Below are some records; output exactly the lines from the line with "HSE06 run on Rb2AgS3C3N3(010)" to the line with "r2SCAN run on Co7Fe9(111)", both ends kept, and nothing more.
>>
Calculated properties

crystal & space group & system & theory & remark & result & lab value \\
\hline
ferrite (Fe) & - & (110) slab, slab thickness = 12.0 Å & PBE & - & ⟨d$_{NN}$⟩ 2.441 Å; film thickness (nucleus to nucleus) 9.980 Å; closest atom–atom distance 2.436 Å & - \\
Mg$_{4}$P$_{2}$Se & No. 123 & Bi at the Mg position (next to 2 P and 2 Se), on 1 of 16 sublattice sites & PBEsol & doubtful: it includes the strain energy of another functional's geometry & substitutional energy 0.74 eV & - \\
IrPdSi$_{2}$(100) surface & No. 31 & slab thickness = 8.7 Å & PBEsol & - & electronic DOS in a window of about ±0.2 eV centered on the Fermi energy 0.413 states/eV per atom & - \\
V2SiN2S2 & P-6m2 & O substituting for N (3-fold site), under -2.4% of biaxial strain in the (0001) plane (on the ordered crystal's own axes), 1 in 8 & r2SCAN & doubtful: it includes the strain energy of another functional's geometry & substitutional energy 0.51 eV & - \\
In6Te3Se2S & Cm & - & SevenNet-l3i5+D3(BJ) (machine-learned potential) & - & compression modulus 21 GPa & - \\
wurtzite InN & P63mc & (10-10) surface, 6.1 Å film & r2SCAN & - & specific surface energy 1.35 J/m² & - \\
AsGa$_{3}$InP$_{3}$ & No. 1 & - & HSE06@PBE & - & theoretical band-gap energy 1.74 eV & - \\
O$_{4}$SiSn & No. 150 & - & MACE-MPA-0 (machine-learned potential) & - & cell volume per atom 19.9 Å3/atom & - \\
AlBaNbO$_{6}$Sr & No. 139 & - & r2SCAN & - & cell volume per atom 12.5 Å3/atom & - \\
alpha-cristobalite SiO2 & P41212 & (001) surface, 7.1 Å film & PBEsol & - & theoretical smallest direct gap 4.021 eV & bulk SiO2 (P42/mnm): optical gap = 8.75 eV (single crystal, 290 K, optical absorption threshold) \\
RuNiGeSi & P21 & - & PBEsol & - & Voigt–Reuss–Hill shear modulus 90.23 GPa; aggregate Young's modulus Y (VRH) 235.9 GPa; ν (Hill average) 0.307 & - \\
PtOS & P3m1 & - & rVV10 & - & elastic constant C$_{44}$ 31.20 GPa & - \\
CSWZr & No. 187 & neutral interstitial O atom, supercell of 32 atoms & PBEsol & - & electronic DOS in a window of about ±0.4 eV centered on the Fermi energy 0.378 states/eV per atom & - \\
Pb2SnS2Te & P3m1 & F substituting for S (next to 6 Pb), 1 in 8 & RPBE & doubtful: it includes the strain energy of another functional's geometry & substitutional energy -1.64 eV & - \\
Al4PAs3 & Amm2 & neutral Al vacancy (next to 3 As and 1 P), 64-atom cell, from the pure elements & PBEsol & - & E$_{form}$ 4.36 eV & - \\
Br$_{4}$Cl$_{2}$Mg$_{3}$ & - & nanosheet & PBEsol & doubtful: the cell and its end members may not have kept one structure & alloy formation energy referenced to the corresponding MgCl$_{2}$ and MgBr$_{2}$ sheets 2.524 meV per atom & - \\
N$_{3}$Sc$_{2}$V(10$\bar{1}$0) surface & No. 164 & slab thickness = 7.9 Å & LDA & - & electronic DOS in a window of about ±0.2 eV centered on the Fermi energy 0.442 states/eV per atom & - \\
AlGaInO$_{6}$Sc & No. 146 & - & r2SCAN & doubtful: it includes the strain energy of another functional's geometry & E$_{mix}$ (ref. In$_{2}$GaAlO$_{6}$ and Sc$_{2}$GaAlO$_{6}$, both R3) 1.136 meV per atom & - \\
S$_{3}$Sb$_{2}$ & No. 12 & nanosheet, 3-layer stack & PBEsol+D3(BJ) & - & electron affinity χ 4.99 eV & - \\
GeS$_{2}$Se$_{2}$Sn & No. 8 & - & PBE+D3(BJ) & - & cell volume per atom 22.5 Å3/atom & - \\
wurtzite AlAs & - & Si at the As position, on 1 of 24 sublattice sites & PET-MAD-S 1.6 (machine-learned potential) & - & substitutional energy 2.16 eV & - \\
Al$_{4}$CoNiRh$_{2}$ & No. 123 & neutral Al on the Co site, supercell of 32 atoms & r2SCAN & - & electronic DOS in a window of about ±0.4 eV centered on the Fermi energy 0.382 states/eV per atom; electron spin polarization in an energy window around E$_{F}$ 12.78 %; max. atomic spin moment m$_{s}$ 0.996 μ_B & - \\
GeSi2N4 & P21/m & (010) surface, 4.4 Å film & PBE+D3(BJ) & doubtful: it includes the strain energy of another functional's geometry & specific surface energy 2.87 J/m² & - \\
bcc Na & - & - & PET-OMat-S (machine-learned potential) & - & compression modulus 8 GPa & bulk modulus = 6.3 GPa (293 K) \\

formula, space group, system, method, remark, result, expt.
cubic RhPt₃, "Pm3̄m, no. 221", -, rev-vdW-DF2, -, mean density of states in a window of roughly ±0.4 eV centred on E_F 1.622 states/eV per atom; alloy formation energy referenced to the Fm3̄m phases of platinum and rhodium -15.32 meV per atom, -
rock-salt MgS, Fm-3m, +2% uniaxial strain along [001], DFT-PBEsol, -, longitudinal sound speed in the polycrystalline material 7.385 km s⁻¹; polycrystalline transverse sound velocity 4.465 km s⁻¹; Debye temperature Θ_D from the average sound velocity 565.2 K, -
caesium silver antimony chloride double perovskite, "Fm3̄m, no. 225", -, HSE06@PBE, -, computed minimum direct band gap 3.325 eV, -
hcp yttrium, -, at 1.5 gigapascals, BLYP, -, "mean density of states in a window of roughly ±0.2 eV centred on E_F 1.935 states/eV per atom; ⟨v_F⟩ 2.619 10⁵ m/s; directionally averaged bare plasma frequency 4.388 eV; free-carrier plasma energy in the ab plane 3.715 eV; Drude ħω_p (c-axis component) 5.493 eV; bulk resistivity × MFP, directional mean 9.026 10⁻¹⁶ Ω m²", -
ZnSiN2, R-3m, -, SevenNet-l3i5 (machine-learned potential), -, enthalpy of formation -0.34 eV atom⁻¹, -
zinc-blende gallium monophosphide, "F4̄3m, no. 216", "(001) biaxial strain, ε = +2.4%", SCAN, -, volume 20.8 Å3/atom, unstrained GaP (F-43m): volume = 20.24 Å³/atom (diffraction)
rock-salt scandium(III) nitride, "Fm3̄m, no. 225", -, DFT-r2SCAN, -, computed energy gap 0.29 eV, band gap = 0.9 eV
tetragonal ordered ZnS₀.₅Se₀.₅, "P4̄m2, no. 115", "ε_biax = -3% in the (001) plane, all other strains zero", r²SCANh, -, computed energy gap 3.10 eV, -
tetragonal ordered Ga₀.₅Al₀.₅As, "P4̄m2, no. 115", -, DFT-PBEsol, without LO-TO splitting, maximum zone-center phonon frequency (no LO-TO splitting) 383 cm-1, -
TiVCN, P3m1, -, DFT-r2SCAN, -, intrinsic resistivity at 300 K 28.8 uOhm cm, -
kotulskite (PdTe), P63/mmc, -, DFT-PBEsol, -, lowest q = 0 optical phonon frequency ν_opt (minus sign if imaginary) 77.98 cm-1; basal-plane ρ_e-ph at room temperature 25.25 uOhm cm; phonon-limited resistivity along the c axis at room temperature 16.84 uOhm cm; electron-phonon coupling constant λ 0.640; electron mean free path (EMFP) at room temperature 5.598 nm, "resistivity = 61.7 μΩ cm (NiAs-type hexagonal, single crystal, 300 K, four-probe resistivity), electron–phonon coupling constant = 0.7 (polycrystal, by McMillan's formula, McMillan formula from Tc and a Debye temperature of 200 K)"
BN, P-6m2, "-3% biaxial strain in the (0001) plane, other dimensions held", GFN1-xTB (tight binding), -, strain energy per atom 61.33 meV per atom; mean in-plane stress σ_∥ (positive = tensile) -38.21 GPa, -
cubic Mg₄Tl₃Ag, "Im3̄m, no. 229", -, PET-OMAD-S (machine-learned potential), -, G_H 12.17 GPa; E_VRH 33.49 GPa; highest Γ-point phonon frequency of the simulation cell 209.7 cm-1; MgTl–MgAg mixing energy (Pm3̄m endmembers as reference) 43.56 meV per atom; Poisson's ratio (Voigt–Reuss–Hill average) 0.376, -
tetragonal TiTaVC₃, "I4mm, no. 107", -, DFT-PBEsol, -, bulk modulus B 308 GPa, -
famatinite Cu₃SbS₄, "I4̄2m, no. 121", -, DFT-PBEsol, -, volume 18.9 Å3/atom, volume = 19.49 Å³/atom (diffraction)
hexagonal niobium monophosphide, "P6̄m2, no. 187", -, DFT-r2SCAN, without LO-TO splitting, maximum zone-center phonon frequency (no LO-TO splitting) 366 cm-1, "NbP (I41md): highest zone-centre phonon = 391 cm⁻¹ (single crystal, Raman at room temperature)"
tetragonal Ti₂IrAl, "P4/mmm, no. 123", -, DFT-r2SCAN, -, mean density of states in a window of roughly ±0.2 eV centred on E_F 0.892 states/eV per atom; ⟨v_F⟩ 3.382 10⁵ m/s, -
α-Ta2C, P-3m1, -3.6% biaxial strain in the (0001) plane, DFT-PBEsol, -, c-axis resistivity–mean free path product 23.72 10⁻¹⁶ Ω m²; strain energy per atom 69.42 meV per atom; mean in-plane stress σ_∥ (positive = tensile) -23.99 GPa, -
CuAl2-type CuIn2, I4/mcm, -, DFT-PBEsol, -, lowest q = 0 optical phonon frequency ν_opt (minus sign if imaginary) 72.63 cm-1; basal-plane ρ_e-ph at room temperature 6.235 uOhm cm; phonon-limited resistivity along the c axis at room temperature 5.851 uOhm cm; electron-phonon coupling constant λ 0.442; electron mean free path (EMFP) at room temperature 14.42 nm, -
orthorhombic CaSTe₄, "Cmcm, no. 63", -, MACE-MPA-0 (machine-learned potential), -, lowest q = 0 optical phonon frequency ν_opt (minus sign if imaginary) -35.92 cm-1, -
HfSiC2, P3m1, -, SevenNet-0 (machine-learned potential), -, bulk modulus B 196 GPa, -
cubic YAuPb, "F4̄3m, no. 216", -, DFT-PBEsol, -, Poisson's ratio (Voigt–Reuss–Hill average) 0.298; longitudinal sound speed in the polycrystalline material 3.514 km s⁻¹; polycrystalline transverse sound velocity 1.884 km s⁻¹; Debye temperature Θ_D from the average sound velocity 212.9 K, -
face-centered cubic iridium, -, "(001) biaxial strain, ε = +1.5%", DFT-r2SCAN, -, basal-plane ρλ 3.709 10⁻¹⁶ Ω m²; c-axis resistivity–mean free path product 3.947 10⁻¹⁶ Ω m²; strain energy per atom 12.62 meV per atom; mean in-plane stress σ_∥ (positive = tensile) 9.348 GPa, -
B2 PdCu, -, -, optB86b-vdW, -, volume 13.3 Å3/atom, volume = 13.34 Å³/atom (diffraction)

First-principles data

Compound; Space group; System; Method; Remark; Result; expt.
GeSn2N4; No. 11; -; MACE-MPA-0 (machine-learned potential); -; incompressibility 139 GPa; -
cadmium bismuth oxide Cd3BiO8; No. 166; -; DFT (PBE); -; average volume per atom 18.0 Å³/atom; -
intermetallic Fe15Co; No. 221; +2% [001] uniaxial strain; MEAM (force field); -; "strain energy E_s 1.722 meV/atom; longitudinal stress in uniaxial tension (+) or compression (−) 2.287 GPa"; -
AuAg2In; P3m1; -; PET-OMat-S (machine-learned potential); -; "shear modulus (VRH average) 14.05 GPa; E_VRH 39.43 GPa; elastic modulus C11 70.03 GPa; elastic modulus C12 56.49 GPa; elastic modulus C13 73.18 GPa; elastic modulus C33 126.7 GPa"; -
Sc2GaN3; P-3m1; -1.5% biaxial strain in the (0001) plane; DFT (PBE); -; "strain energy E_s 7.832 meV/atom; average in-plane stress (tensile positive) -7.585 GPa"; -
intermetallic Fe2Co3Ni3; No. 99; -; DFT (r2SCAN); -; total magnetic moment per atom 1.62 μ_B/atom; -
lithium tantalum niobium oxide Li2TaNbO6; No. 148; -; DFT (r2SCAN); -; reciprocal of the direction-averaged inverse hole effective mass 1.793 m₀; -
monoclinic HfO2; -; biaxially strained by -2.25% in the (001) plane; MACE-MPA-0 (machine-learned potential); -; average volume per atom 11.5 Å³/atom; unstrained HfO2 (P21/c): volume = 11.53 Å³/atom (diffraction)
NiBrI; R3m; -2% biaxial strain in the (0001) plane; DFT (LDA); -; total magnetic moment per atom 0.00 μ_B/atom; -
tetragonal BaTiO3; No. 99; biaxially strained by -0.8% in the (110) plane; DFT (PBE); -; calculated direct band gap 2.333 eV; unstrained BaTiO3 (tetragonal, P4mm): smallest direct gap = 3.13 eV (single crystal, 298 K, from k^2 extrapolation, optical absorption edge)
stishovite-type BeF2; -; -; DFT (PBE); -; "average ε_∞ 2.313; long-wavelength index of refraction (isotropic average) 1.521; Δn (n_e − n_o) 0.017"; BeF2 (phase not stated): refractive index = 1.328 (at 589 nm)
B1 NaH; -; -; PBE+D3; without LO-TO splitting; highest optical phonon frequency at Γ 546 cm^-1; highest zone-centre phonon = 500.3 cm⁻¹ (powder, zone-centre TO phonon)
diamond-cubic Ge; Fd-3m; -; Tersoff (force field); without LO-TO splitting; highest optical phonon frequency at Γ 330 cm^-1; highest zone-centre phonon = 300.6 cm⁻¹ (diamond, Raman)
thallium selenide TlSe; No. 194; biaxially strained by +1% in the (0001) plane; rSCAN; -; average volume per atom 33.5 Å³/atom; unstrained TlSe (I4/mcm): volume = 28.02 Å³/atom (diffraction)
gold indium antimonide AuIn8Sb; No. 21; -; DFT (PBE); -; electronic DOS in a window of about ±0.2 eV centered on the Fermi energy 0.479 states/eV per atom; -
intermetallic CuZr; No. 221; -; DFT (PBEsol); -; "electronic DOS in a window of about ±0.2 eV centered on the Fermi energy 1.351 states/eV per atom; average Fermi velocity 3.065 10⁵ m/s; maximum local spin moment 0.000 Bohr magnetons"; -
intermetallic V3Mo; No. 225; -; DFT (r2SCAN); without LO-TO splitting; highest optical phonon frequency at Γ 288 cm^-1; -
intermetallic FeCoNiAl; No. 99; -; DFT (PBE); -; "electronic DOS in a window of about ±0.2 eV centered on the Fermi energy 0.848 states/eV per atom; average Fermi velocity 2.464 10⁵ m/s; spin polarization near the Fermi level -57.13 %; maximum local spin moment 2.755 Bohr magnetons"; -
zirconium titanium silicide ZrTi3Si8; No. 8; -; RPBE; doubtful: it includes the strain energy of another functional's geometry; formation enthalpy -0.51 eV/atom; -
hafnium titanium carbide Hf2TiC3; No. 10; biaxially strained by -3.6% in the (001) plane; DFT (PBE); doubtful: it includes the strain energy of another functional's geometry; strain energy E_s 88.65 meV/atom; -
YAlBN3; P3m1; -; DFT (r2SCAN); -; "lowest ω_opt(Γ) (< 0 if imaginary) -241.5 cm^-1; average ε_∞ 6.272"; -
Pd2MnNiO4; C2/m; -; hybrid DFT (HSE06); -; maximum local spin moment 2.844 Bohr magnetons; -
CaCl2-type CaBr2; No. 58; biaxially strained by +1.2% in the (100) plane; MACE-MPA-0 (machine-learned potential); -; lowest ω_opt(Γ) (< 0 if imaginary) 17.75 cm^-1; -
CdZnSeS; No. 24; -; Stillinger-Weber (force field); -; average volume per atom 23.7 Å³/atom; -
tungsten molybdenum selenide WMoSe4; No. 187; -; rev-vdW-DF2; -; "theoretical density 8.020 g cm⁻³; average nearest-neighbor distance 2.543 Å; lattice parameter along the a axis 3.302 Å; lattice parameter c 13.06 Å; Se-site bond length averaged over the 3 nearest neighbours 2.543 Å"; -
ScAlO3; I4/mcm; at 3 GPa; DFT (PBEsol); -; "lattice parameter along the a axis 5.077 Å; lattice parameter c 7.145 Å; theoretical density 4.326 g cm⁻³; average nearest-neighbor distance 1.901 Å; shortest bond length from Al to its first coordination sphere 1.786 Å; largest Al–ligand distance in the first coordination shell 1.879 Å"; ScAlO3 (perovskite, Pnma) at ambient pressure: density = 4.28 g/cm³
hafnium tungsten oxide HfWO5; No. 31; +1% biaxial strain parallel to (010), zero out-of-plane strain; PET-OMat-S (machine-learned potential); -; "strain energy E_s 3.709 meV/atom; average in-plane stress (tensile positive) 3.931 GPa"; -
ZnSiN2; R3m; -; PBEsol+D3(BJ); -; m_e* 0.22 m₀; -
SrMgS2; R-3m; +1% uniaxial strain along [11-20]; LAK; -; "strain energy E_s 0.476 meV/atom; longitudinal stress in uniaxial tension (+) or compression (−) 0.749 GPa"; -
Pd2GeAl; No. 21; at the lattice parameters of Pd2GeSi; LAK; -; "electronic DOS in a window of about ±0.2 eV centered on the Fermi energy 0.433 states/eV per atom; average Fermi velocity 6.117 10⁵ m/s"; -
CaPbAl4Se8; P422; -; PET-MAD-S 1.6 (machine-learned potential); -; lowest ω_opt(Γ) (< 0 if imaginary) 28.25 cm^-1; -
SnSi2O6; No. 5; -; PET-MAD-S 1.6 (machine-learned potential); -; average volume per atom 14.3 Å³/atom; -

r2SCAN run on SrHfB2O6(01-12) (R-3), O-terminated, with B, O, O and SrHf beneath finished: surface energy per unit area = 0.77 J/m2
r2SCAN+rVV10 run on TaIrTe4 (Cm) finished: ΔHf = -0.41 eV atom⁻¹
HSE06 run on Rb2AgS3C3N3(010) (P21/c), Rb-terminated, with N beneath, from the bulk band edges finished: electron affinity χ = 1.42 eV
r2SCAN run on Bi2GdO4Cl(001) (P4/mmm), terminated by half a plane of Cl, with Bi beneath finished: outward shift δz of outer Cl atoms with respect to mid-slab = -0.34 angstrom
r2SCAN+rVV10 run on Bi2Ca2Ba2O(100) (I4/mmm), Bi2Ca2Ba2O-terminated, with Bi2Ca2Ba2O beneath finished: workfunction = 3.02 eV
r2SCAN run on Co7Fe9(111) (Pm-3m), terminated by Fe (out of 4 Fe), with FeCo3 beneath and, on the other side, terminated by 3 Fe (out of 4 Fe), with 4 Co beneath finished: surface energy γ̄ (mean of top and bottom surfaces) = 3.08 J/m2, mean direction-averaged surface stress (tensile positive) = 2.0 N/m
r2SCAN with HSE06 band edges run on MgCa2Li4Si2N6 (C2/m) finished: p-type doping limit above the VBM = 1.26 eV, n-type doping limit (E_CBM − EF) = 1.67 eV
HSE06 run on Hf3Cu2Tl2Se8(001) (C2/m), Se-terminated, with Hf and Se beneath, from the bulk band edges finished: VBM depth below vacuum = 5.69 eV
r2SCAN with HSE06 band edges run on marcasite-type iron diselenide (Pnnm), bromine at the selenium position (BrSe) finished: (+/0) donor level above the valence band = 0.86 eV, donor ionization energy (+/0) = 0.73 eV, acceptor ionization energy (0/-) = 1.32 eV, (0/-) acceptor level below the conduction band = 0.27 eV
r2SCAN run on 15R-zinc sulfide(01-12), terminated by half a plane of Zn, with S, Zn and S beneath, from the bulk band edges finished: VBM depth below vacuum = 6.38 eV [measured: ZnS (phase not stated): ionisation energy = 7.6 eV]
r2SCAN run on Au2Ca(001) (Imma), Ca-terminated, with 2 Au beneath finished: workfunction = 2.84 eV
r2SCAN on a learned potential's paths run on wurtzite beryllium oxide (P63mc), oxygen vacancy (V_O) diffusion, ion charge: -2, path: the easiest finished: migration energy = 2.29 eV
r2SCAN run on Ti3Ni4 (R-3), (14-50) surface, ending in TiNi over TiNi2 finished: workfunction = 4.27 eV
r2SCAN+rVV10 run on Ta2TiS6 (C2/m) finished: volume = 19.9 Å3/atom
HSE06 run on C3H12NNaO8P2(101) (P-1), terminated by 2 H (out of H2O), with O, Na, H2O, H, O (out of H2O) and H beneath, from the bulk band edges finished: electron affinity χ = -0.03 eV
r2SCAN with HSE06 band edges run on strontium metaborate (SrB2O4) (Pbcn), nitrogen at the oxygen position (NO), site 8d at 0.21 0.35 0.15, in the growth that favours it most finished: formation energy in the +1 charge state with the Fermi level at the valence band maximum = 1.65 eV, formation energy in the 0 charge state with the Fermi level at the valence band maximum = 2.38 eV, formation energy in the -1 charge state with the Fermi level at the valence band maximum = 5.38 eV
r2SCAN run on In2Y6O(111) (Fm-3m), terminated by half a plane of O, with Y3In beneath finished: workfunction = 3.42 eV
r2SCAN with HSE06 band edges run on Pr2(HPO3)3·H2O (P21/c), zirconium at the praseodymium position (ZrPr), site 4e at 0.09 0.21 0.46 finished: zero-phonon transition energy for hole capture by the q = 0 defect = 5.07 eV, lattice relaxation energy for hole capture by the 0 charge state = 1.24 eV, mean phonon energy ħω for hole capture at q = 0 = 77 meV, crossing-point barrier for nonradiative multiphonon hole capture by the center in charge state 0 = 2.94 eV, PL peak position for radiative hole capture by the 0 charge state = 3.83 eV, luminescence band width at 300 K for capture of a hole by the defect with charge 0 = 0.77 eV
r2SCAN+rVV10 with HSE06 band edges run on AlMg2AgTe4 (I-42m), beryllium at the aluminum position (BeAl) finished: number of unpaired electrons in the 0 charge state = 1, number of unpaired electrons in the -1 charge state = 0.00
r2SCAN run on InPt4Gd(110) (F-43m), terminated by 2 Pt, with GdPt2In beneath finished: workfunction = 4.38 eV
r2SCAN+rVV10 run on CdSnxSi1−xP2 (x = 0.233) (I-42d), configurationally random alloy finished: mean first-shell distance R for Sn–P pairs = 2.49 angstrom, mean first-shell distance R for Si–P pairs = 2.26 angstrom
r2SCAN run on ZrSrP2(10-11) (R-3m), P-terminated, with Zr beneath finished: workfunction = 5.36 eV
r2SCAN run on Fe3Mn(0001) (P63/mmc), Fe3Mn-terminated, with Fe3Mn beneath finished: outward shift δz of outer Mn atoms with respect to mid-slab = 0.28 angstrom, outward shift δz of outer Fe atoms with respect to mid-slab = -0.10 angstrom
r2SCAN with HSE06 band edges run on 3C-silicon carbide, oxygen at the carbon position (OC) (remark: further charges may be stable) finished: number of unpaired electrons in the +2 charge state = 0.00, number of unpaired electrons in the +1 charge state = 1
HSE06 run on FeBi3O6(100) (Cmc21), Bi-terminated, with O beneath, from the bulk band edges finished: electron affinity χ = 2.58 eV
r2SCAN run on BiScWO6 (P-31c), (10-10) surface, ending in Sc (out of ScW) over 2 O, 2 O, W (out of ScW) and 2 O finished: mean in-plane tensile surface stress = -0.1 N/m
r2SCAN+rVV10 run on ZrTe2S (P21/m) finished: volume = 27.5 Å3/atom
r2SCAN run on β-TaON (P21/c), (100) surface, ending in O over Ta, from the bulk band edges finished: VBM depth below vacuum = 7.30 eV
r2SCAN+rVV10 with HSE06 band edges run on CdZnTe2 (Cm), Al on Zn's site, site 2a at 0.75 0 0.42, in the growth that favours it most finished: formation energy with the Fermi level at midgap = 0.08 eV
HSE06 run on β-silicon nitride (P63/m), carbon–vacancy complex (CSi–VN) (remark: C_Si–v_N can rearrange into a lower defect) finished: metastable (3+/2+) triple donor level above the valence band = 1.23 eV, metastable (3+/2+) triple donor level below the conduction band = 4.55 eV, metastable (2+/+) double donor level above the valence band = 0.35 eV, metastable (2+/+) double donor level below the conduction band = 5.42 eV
<<
RESULT FOR THIS EXERCISE |
HSE06 run on Rb2AgS3C3N3(010) (P21/c), Rb-terminated, with N beneath, from the bulk band edges finished: electron affinity χ = 1.42 eV
r2SCAN run on Bi2GdO4Cl(001) (P4/mmm), terminated by half a plane of Cl, with Bi beneath finished: outward shift δz of outer Cl atoms with respect to mid-slab = -0.34 angstrom
r2SCAN+rVV10 run on Bi2Ca2Ba2O(100) (I4/mmm), Bi2Ca2Ba2O-terminated, with Bi2Ca2Ba2O beneath finished: workfunction = 3.02 eV
r2SCAN run on Co7Fe9(111) (Pm-3m), terminated by Fe (out of 4 Fe), with FeCo3 beneath and, on the other side, terminated by 3 Fe (out of 4 Fe), with 4 Co beneath finished: surface energy γ̄ (mean of top and bottom surfaces) = 3.08 J/m2, mean direction-averaged surface stress (tensile positive) = 2.0 N/m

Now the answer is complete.